The missive is “an inappropriate ex-parte communication,” Judge John Dorsey said in a Wednesday hearing in FTX’s Chapter 11 case. “It will have no impact on my decisions,” said Dorsey.

Four lawmakers, led by Sen. John Hickenlooper (D-Col.), argued in a Jan. 9 letter to Dorsey that the Wall Street law firm was a wrong fit for the role as FTX’s bankruptcy counsel due to its previous work for the failed crypto exchange.

“Given their longstanding legal work for FTX, they may well bear a measure of responsibility for the damage wrecked on the company’s victims,” the senators said. “The firm is simply not in a position to uncover the information needed to ensure confidence in any investigation or findings.”

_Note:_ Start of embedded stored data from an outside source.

DFT results

Within r²SCAN, Re substituting for Mo at the Σ9 (114)[1-10] symmetric tilt grain boundary in bcc Mo (rhenium at an areal density of one atom per 0.21 nm² of interface, tensile loading normal to the interface at 0 K, no transverse strain allowed, 36-site bicrystal with a minimum width of 4.5 Å and interfaces 14 Å apart) (remark: not checked against measurements) is found to have a change in the ideal tensile strength from the clean boundary's of 16.8 %.
Within r²SCAN, the fcc Cu Σ5(210)[001] symmetric tilt grain boundary with substitutional Sb (antimony at an areal density of one atom per 0.14 nm² of interface, tensile loading normal to the interface at 0 K, no transverse strain allowed, 30-site bicrystal with a minimum width of 3.6 Å and interfaces 12 Å apart) (remark: not checked against measurements) is found to have a change in the ideal tensile strength from the clean boundary's of -28.6 %.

Computed values

Al1 In1 N2 (R3m), -1.6% biaxial strain parallel to (10-10)
functional: PBEsol+D3
E(ε) − E(0): 6.239 meV per atom
mean in-plane normal stress in the tension-positive convention: -4.943 GPa

orthorhombic lanthanum scandate (Pnma), +1.2% [010] uniaxial strain
functional: r2SCAN
E(ε) − E(0): 1.207 meV per atom
applied uniaxial stress (σ > 0 for tension): 2.382 GPa

Al1 Ca1 Ga2 Zn1 (I-4m2), +3% biaxial strain parallel to (001)
functional: BLYP
remark: doubtful
E(ε) − E(0): 10.38 meV per atom

Ca2MgN2 (C2/m), -0.5% biaxial strain in the (001) plane
functional: LDA
E(ε) − E(0): 0.427 meV per atom
mean in-plane normal stress in the tension-positive convention: -0.823 GPa

HgZnSSe (P3m1), +1% biaxial strain in the (0001) plane
functional: Stillinger-Weber (force field)
E(ε) − E(0): 1.665 meV per atom
mean in-plane normal stress in the tension-positive convention: 1.130 GPa

Cd1 Mg1 O2 (R-3m), +1% biaxial strain parallel to (0001)
functional: LDA
E(ε) − E(0): 2.011 meV per atom
mean in-plane normal stress in the tension-positive convention: 2.926 GPa

tantalum phosphide (I41md), +0.8% biaxial strain parallel to (001)
functional: vdW-DF2
E(ε) − E(0): 2.202 meV per atom
mean in-plane normal stress in the tension-positive convention: 2.487 GPa

C3 N6 Y2 (C2/m), -4.5% biaxial strain in (001), no Poisson relaxation
functional: PET-OMAD-S (machine-learned potential)
E(ε) − E(0): 33.73 meV per atom
mean in-plane normal stress in the tension-positive convention: -10.59 GPa

Bi3 O4 Se2 Y1 (Amm2), -0.5% biaxial strain parallel to (001)
functional: PET-MAD-S 1.6 (machine-learned potential)
E(ε) − E(0): 0.614 meV per atom
mean in-plane normal stress in the tension-positive convention: -1.079 GPa

Ba2 Pb1 S1 Se3 Sn1 (Pm), uniaxial [001] strain of +2%, laterally clamped
functional: PBEsol
E(ε) − E(0): 1.714 meV per atom
applied uniaxial stress (σ > 0 for tension): 0.851 GPa

Pt2 S1 Se1 (Fmmm), -0.75% [100] uniaxial strain
functional: OFR2
E(ε) − E(0): 0.508 meV per atom
applied uniaxial stress (σ > 0 for tension): -0.989 GPa

F1 H2 K2 Rb1 (I4/mmm), +1.5% biaxial strain in (001), no Poisson relaxation
functional: PET-MAD-S 1.6 (machine-learned potential)
E(ε) − E(0): 1.556 meV per atom
mean in-plane normal stress in the tension-positive convention: 0.719 GPa

Al1 Ba1 Ga1 Se4 (P4/nbm), -0.75% biaxial strain parallel to (001)
functional: r2SCAN
E(ε) − E(0): 0.623 meV per atom
mean in-plane normal stress in the tension-positive convention: -0.461 GPa

Al7 Ga1 N8 (Cmmm), -2% biaxial strain parallel to (001)
functional: r2SCAN
E(ε) − E(0): 15.81 meV per atom
mean in-plane normal stress in the tension-positive convention: -15.29 GPa

CaBi2O6 (P-31m), +0.5% biaxial strain in the (0001) plane
functional: MACE-MPA-0 (machine-learned potential)
E(ε) − E(0): 0.544 meV per atom
mean in-plane normal stress in the tension-positive convention: 1.123 GPa

GeSi5 (I-4m2), -2.4% uniaxial strain along [001]
functional: r2SCAN
E(ε) − E(0): 4.809 meV per atom
applied uniaxial stress (σ > 0 for tension): -3.038 GPa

Computed values

EAM (force field) gives FeNi7 [Fm-3m, #225] (remark: without LO-TO splitting) a maximum zone-center phonon frequency (no LO-TO splitting) of 319 cm⁻¹.

HSE06+D3 predicts that CClN [Pmmn, #59] (external pressure of 3 GPa) (remark: without LO-TO splitting) has a maximum zone-center phonon frequency (no LO-TO splitting) of 2364 cm⁻¹. Experiment gives CClN (Pmmn) at ambient pressure a highest zone-centre phonon of 2210 cm⁻¹ (polycrystal, 78 K, Raman).

DFT (r2SCAN) gives AuNi2Sn2 [P3m1, #156] (external pressure of 12 GPa) (remark: without LO-TO splitting) a maximum zone-center phonon frequency (no LO-TO splitting) of 275 cm⁻¹.

hybrid DFT (HSE06) predicts that PtSn [P63/mmc, #194] (at the lattice parameters of TiSn) (remark: without LO-TO splitting) has a maximum zone-center phonon frequency (no LO-TO splitting) of 140 cm⁻¹.

DFT (PBEsol) gives Li2NaZnF6 [Fm-3m] (remark: without LO-TO splitting) a maximum zone-center phonon frequency (no LO-TO splitting) of 527 cm⁻¹.

DFT (PBEsol) predicts that B2Ir2LaN [I4/mmm, #139] (uniaxially strained by +0.8% along [001]) (remark: without LO-TO splitting) has a maximum zone-center phonon frequency (no LO-TO splitting) of 1092 cm⁻¹.

r²SCAN+rVV10 predicts that Bi2SSn2Te4 [P-3m1, #164] (remark: without LO-TO splitting) has a maximum zone-center phonon frequency (no LO-TO splitting) of 190 cm⁻¹.

hybrid DFT (HSE06) predicts that AsCuGa2S2 [I-4m2, #119] (uniaxially strained by -1% along [100]) (remark: without LO-TO splitting) has a maximum zone-center phonon frequency (no LO-TO splitting) of 355 cm⁻¹.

DFT results

an O vacancy near the interface of amorphous SiO2 on amorphous InGaZnO4, 4.3 Å into the amorphous SiO2 from interface 2, at a site bonded to 2 Si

The group, which also included Sens. Thom Tillis (R-NC), Elizabeth Warren (D-Mass.), and Cynthia Lummis (R-Wyo.), called on Dorsey to support a U.S. Trustee’s motion for an independent examiner to review activities that led to FTX’s implosion.

Sullivan & Cromwell received about $8.5 million from FTX and other affiliates in the 16 months prior to the exchange’s collapse for work primarily relating to transactions and regulatory inquiries, according to its December application to remain counsel.

The firm added in that filing that it received a $12 million retainer from an FTX-controlled company to handle the early phase of the Chapter 11 case.

Before being arrested, former FTX leader Sam Bankman-Fried planned to testify before Congress that the firm was a “primary external law firm” for certain FTX entities and that it applied pressure to file for Chapter 11, according to a leaked transcript of his prepared remarks.

Sullivan & Cromwell said in a statement Tuesday that is has never served as primary outside counsel to an FTX entity.

“The firm had a limited and largely transactional relationship with FTX and certain affiliates prior to the bankruptcy,” the firm said in a statement.

Dorsey has yet to weigh in on Sullivan & Cromwell’s application to remain as FTX’s counsel in the bankruptcy proceedings.

Warren Winter, an FTX creditor who claims to have lost hundreds of thousands of dollars after the exchange’s collapse, has also objected to the firm’s role in the case. Winter said in an amended motion filed Tuesday that a range of conflicts—including that former Sullivan & Cromwell attorneys Ryne Miller and Tim Wilson are now top in-house lawyers to FTX entities—should preclude the firm from serving as bankruptcy counsel.

FTX and more than a hundred of its affiliates filed for bankruptcy in November listing assets and liabilities of at least $10 billion. Bankman-Fried is facing criminal charges for allegedly misusing billions of dollars in FTX customer funds.